JAGGED EDGE

Jagged Edge (1985)

JAGGED EDGE

(director: Richard Marquand; screenwriter: Joe Eszterhas; cinematographer: Matthew F. Leonetti; editor: Sean Barton/Conrad Buff; music: John Barry; cast: Jeff Bridges (Jack Forrester), Glenn Close (Teddy Barnes), Peter Coyote (Thomas Krasny), Robert Loggia (Sam Ransom), Louis Giambalvo (Fabrizi), William Allen Young (Greg Arnold), John Dehner (Superior Court Judge Clark Carrigan), Guy Boyd (Matthew Barnes), Leigh Taylor-Young (Virginia Howell), Karen Austin (Julie Jensen), Marshall Colt (Bobby Slade); Runtime: 108; MPAA Rating: R; producer: Martin Ransohoff; Columbia Pictures; 1985)

“An exciting “whodunit” that fits in with the sensational crimes reported in the tabloids.”

Reviewed by Dennis Schwartz

Richard Marquand (“Eye of the Needle”) directs an exciting “whodunit” that fits in with the sensational crimes reported in the tabloids. Joe Eszterhas provides a screenplay that comes with a few surprises that seem over-the-top (the climactic scene was contrived and unbelievable) but admittedly it held my attention throughout and the murder scenes never became overly gruesome or campy. It’s a well-crafted courtroom mystery, one that takes the usual formula and clichés for courtroom melodramas and dances around with it adding a little this and that to spice it up while still keeping it for the most part as a straightforward courtroom film.

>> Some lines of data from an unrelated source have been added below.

[PBE] WSeS, sheet, +1.5% uniaxial strain along a shortest lattice vector: calculated E_gap = 1.58 eV
[PBE+D3(BJ)] trigonal TaW3S4Se4 [#156]: lattice parameter a = 3.253 Å, cell parameter along the c axis = 24.80 Å, density ρ = 8.597 g/cc, mean nearest-neighbour distance = 2.466 Å
[revPBE] monoclinic Ta6CAsN4 [#6], +3% [100] uniaxial strain, lateral dimensions fixed: DOS near E_F (about ±0.4 eV) = 0.214 states/eV per atom
[SevenNet-0+D3(BJ) (machine-learned potential)] tetragonal SrZrO2I2 [#99]: lowest zone-centre optic mode frequency (negative when imaginary) = 55.07 cm-1
[PBE] monoclinic Al5InGa2Sb2As6 [#6]: calculated E_gap = 0.62 eV
[PBEsol] Ag3Cu3Sn2 [Pm], +4.5% shear strain between [010] and [100]: DOS near E_F (about ±0.2 eV) = 0.288 states/eV per atom, ΔE vs. the undeformed cell = 4.075 meV/atom, shearing stress (τ) = 1.781 GPa
[LDA+U] Zn2SSe [P3m1]: calculated smallest valence-to-conduction band gap at the same k-point = 1.640 eV
[r2SCAN] orthorhombic BaPbZr2O6 [#25]: mean atomic volume = 14.8 Å3/atom
[r2SCAN] orthorhombic Ti2PtPdSi2 [#31], (100) biaxial strain, ε = +3%: mean atomic volume = 15.2 Å3/atom
[PBEsol] trigonal MgSiN2 [#156]: mean atomic volume = 10.9 Å3/atom
[PBE] trigonal NaCsNbSe2 [#156]: DOS near E_F (about ±0.2 eV) = 0.553 states/eV per atom
[AM05] monoclinic MnFe2Ni3 [#10], biaxially strained by -2.25% in the (001) plane, cell otherwise fixed: DOS near E_F (about ±0.2 eV) = 1.032 states/eV per atom, electron spin polarization in an energy window around E_F = 26.77 %, largest single-site spin moment (m_max) = 2.316 μB
[PBEsol] B2 TiNi [Pm-3m]: bulk modulus K = 175 GPa; vs lab value: bulk modulus = 140 GPa (B2)
[WC] trigonal SrHfS3 [#156]: directionally averaged hole effective mass (harmonic mean) = 0.638 m₀
[PBEsol] Cu2O [Pn-3m], +6.75% shear strain between [001] and [110]: ΔE vs. the undeformed cell = 0.519 meV/atom, shearing stress (τ) = 0.249 GPa
[MACE-MPA-0 (machine-learned potential)] orthorhombic ordered W0.75Mo0.25O3 [#25]: lowest zone-centre optic mode frequency (negative when imaginary) = -84.12 cm-1
[PBEsol] BiInSb4Te9, 2D form, +0.8% in-plane biaxial strain: mean nearest-neighbour distance = 2.993 Å, thickness between the outermost atoms = 7.335 Å, minimum distance from Sb to its nearest neighbors = 2.932 Å, longest Sb–X distance (X = first-shell neighbor) = 3.176 Å
[PBEsol] anti-Ruddlesden-Popper Ca4Sb2O [#139]: mean atomic volume = 24.9 Å3/atom; vs lab value: volume = 25.53 Å³/atom (diffraction)
[PBE] GeSi5 [Cmc21]: E_form = 0.10 eV/atom
[PBE] W2Se3Te, sheet, +2.25% uniaxial strain in its plane, at right angles to a shortest lattice vector (remark: doubtful: the k-points may have missed a band edge, or a crossing of bands): directionally averaged hole effective mass (harmonic mean) = 0.441 m₀
[r2SCAN] monoclinic Ti2NbMoC4 [#10]: avg. NN distance at the Nb site (6 neighbors) = 2.207 Å
[LDA] face-centered cubic Ru: density of states at the Fermi level = 1.024 states/eV per atom, mean Fermi speed = 7.082 10⁵ m/s, isotropic shear modulus μ (Hill approximation) = 215.4 GPa, aggregate Young's modulus Y (VRH) = 539.3 GPa, C11 = 551.9 GPa, C12 = 267.4 GPa; vs lab value: Ru (P63/mmc): shear modulus = 191.1 GPa (single crystal, Hill average of measured single-crystal constants); Ru (hcp, P63/mmc): Young's modulus = 414 GPa (293 K, static)
[PET-OMat-S (machine-learned potential)] trigonal ordered AlAs0.5Sb0.5 [#156], (0001) biaxial strain, ε = -1%: lowest zone-centre optic mode frequency (negative when imaginary) = 34.36 cm-1
[MACE-MPA-0 (machine-learned potential)] HfZr3S8 [P-4m2] (remark: without LO-TO splitting): highest optical phonon frequency at Γ = 330 cm-1
[LDA] Hf3Nb4 [Fmm2], -1.5% uniaxial strain along [010]: DOS near E_F (about ±0.2 eV) = 1.571 states/eV per atom
[PBEsol] sulvanite-type Cu3TaTe4 (remark: without LO-TO splitting): highest optical phonon frequency at Γ = 225 cm-1
[PBE] KLaHf2Se6 [P4/mmm], at 8 GPa: calculated E_gap = 0.00 eV
[MACE-MPA-0 (machine-learned potential)] hexagonal Li2CS3 [#193]: lowest zone-centre optic mode frequency (negative when imaginary) = 52.96 cm-1
[PBE+U] Ag2NiVF7 [Imma]: largest single-site spin moment (m_max) = 1.890 μB
[PBEsol] monoclinic ordered Hf0.75Zr0.25N [#12], uniaxial strain ε = -1% along [001]: longest Hf–X distance (X = first-shell neighbor) = 2.251 Å, mean ε_trans = 0.286 %
[PET-OMAD-S (machine-learned potential)] CaNb2O6 [P42/mnm], -3.6% biaxial strain in the (001) plane: mean atomic volume = 11.9 Å3/atom; vs lab value: unstrained CaNb2O6 (Pbcn): volume = 12.41 Å³/atom (diffraction)
[PBE+U] cubic BaTiO3: mean atomic volume = 13.2 Å3/atom; vs lab value: volume = 12.86 Å³/atom (diffraction)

First-principles data

crystal; symmetry; system; functional; remark; result
VAlSe₄; I-4, No. 82; Al(V)⁰ center, (001)-oriented, in-plane biaxial strain of +1.2%, supercell size 30 atoms; PBEsol; doubtful: the moment doesn't fit the electron count, so bands are partly filled on this k-mesh; "net spin moment of the cell 1.645 μB; largest spin moment on one atom 0.149 μB"
Cd5SSe4; Cm; Sb substituting for Cd (site 2 of 5), 1 in 15; PBEsol; doubtful: the moment doesn't fit the electron count, so bands are partly filled on this k-mesh; "net spin moment of the cell 0.556 μB; largest spin moment on one atom 0.130 μB"
GeSiO₄; C222₁, No. 20; N(O) center (site 2 of 2), 12.5% N doping; mBJ; -; "net spin moment of the cell 1 μB; largest spin moment on one atom 0.613 μB"
Sn₂CdMgO₆; R3, No. 146; V(Cd)⁰ center, 40 atoms/cell; PBE; -; "net spin moment of the cell 1.998 μB; largest spin moment on one atom 0.281 μB"
BiNbLi₂O₆; R3, No. 146; V(Li)⁰ center (site 2 of 2), 40 atoms/cell; PBEsol; -; "net spin moment of the cell 0.999 μB; largest spin moment on one atom 0.149 μB"
zincblende GeC; F-43m, No. 216; P(C) center, 1 in every 16 substituted; PBEsol; doubtful; "net spin moment of the cell 0.080 μB; largest spin moment on one atom 0.008 μB"
WMo3SSe7; P3m1; neutral Cu interstitial, 36-atom cell; PBE; doubtful; "net spin moment of the cell 0.000 μB; largest spin moment on one atom 0.000 μB"
Ca₃BN₃; P4/mmm, No. 123; Si(N) center (next to 1 B), 1 in every 12 substituted; LAK; doubtful; "net spin moment of the cell 0.194 μB; largest spin moment on one atom 0.031 μB"
Ge3Si3N8; Pm; Sb substituting for Ge (site 2 of 3), 1 in 6; PBE; -; "net spin moment of the cell 0.957 μB; largest spin moment on one atom 0.175 μB"
V₃Al₃N₈; R3, No. 146; C(N) center (next to 3 Al), 6.25% C doping; PBEsol+U; -; "net spin moment of the cell 1 μB; largest spin moment on one atom 0.319 μB"
SnSi₃C₄; P-43m, No. 215; B(C) center, 1 in every 16 substituted; r2SCAN; -; "net spin moment of the cell 0.999 μB; largest spin moment on one atom 0.211 μB"
wurtzite InN; P6₃mc, No. 186; V(In)⁰ center, 36 atoms/cell; PBEsol; -; "net spin moment of the cell 2.906 μB; largest spin moment on one atom 0.524 μB"
α-cristobalite SiO₂; -; Sb(Si) center, 25% Sb doping; AM05; -; "net spin moment of the cell 1 μB; largest spin moment on one atom 0.236 μB"
SnHfSr₂O₆; C2/m, No. 12; F(O) center (3-fold site), 4.17% F doping; r2SCAN; doubtful; "net spin moment of the cell 0.111 μB; largest spin moment on one atom 0.015 μB"
rhombohedral FeBiO₃; R3c, No. 161; Ni(Fe) center, 1 in every 6 substituted; optB88-vdW; -; "net spin moment of the cell 2 μB; largest spin moment on one atom 3.568 μB"
Al₃GaInN₅; R3m, No. 160; Pb(In) center, 1 in every 4 substituted; r2SCAN+rVV10; -; "net spin moment of the cell 0.969 μB; largest spin moment on one atom 0.276 μB"
BiSbSe3; -; neutral Bi vacancy in a sheet, 20-atom cell; LDA; doubtful: the moment doesn't fit the electron count, so bands are partly filled on this k-mesh; "net spin moment of the cell 0.776 μB; largest spin moment on one atom 0.184 μB"
A-type La₂O₃; -; Cuᵢ⁰ center, (0001)-oriented, in-plane biaxial strain of +2%, supercell size 30 atoms; HSE06; doubtful; net spin moment of the cell 1 μB
Si₃GeO₈; P1, No. 1; Ga(Si) center (site 1 of 3), 1 in every 6 substituted; BLYP+D3(BJ); -; "net spin moment of the cell 1 μB; largest spin moment on one atom 0.225 μB"
MoWS₃Se; P3m1, No. 156; S(Mo)⁰ center, 24 atoms/cell; PBEsol; -; "net spin moment of the cell 0.000 μB; largest spin moment on one atom 0.000 μB"
AuCrV2O7; C2; neutral O vacancy (next to 1 Au, 1 Cr and 1 V), 33-atom cell; LDA; -; "net spin moment of the cell 9 μB; largest spin moment on one atom 2.467 μB"
PbFCl-type CaFBr; -; V(Br)⁰ center, 24 atoms/cell; LDA; -; "net spin moment of the cell 0.995 μB; largest spin moment on one atom 0.071 μB"
La4Ti3O12; R-3; neutral La vacancy (6-fold site), 38-atom cell; PBE; -; "net spin moment of the cell 3 μB; largest spin moment on one atom 0.445 μB"
InAlN2; Cm; neutral In vacancy (site 1 of 3), 36-atom cell; PBE+D3(BJ); -; "net spin moment of the cell 3 μB; largest spin moment on one atom 0.725 μB"
SnBaF₄; P4/nmm, No. 129; Ga(Sn) center, 1 in every 4 substituted; PBE+D3; -; "net spin moment of the cell 0.998 μB; largest spin moment on one atom 0.403 μB"
SiGe₅N₈; Pm, No. 6; V(N)⁰ center (site 3 of 8), 28 atoms/cell; PBEsol; doubtful; "net spin moment of the cell 0.374 μB; largest spin moment on one atom 0.053 μB"
MgO; Fm-3m; neutral Mg vacancy, 32-atom cell; AM05; doubtful: the moment doesn't fit the electron count, so bands are partly filled on this k-mesh; "net spin moment of the cell 1.841 μB; largest spin moment on one atom 0.179 μB"
Ga₃As₂Sb; Imm2, No. 44; Fe(Ga) center (next to 2 As and 2 Sb), 16.7% Fe doping; PBEsol; doubtful: the moment doesn't fit the electron count, so bands are partly filled on this k-mesh; "net spin moment of the cell 2.711 μB; largest spin moment on one atom 2.296 μB"
Cd₂Li₄SiGeO₈; Pm, No. 6; V(Li)⁰ center (site 1 of 2), 32 atoms/cell; r2SCAN+D3(BJ)-ATM; -; "net spin moment of the cell 1 μB; largest spin moment on one atom 0.188 μB"
Ga₄TeSSe₂; P3m1, No. 156; Br(S) center, 1 in every 4 substituted; PBE+D3(BJ); doubtful; "net spin moment of the cell 0.115 μB; largest spin moment on one atom 0.006 μB"
InScN₂; R-3m, No. 166; Ge(N) center, biaxial ε_∥ = +1.2% in (0001) ({111} in cubic indices), 1/14 substitution; LDA; doubtful; "net spin moment of the cell 0.008 μB; largest spin moment on one atom 0.001 μB"
Cs₂ClBr; P4/mmm, No. 123; S(Cl) center, 1 in every 8 substituted; PBEsol; -; "net spin moment of the cell 0.997 μB; largest spin moment on one atom 0.478 μB"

It opens in an isolated beach house on an evening where there’s a thunder storm. A man dressed in black leather and covered with a ski mask pounces atop a frightened Mrs. Paige Forrester lying in bed and with a six-inch hunting knife that has a serrated edge slits her throat open. He has also killed her maid offscreen. Prosecutor Thomas Krasny (Peter Coyote) suspects the hubby all along when he learns that wifey had all the money and he inherits a fortune upon her death. When country club janitor Fabrizi reports seeing a knife in Jack Forrester’s (Jeff Bridges) locker, the vic’s hubby and business partner publisher of the San Francisco Times is charged with the murder. Since Jack’s corporate lawyers can’t deal with a criminal case, he eschews their advice to look for a high-profile criminal defense lawyer and instead pleads with corporate lawyer Teddy Barnes (Glenn Close) to take the case. She’s a former prosecutor in Tom’s office, who never lost a case. Teddy quit four years ago because of being used by Tom to frame an innocent man to further his political ambitions. Tom unethically held out discovery evidence, something Teddy learned about after the trial but never revealed. To make matters worse, the innocent man hanged himself in jail. Tom’s current ambition is to run for attorney general.

The divorced Teddy, the mother of two small children, evidently involved in a friendly divorce, agrees to take the case because she believes her client is innocent and that he promised not to lie. Teddy reestablishes contact with crack investigator Sam Ransom (Robert Loggia), whose instincts tell him her client is guilty but does the leg work that comes up with some startling conclusions. Teddy’s not only a believer in his innocence, but soon begins an affair with the handsome smoothy.

The film works so well because the trial scenes are riveting, as the ebb and flow of the case keeps changing with every witness. It’s set up so Jack may or not be guilty of murder, as many red herrings are presented. Only in the unexpected conclusion is the truth revealed.